> **EXERCISE AIM**
According to the op-ed on "Deep Throat", which position did Mr. Felt hold at the FBI during Watergate?

> **EXTRACTED TEXT**
To: Peter Dierks who wrote (33018)6/4/2005 9:06:14 AM
From: paret  Read Replies (2) | Respond to of 93284
 
By Gary Aldrich---'Deep Throat'uncut .
EDITORIALS/Op-Ed Washington Times
By Gary Aldrich June 03, 2005

"Deep Throat" has at last come forward. Arguably the most notorious informant in recent history is former FBI official W. Mark Felt, and it's been confirmed by The Washington Post.
Mr. Felt was second-in-command at the FBI during Watergate, and is now 91 years of age. In stepping forward, he not only destroys his reputation, but he takes a chunk out of the reputation of the agency that supported him and his family in a comfortable lifestyle for so many years.
Had Mr. Felt used the lawful route to voice his concerns about the Nixon administration he might be remembered with a modicum of respect, if not admiration. Some in the Nixon administration were misusing their powers but not because they were feathering their own nests like Mr. Felt was. For their sins they got lengthy trials and prison sentences. Mr. Felt broke numerous federal laws, but received immunity from prosecution by hiding behind the skirts of two reporters at The Washington Post. They made their careers, and he made a clean getaway.
Mr. Felt's whistleblowing didn't cost him the respect of his peers. He was not censored by his agency. He didn't lose his job.
An informant for The Post, Mr. Felt avoided cross-examination. He appeared before no grand jury, gave no oath to congressional committees as legitimate whistleblowers often do, nor was he questioned or attacked by political opposition. No one in authority had a chance to examine his motives or credibility. No other media could interview Mr. Felt to look for inconsistencies, or probe critical data. No federal jury ever weighed his evidence.
In fact, Mr. Felt's information was second- and third-hand. He was not collecting testimony through the examination of witnesses. He performed no search, made no arrests. He had read report summaries given to him by FBI agents who were doing the real work.
Agents briefing Mr. Felt then must wonder today about the real reasons why he asked his questions. How many of his inquiries were based on his promise to a newspaper to keep the information flowing? His subordinates and his boss, the acting FBI Director, believed Mr. Felt was working for the FBI and that's why they gave him highly secret information. But Mr. Felt was serving two masters.

> **PROVIDED MATERIAL**

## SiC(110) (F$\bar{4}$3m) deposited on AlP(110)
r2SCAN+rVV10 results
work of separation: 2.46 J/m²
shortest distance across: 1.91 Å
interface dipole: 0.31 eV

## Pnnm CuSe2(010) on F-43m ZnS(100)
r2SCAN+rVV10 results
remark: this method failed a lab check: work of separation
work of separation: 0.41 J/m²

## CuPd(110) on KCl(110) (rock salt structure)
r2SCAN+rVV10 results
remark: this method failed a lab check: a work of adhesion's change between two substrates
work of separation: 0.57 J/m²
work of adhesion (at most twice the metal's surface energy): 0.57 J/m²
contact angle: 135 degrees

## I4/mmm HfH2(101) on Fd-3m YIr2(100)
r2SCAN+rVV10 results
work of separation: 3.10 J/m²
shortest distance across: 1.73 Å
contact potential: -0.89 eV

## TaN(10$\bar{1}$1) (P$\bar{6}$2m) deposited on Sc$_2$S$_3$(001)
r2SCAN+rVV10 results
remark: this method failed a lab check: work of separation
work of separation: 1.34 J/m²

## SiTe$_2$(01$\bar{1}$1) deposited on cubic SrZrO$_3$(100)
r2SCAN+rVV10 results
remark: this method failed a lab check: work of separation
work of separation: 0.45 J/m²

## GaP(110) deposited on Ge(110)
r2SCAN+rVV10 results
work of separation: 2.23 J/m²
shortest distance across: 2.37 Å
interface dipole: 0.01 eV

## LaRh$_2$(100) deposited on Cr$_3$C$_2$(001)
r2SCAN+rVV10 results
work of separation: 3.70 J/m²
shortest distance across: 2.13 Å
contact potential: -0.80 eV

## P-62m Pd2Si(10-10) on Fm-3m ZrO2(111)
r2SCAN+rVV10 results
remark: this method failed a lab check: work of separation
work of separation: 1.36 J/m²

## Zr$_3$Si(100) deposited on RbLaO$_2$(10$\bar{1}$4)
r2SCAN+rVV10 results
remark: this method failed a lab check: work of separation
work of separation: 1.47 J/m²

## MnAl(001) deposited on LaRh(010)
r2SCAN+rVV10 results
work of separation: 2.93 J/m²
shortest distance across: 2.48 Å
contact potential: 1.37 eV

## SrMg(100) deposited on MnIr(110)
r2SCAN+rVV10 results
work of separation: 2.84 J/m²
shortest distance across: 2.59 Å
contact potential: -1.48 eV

> **EXERCISE ANSWER**
He was second-in-command.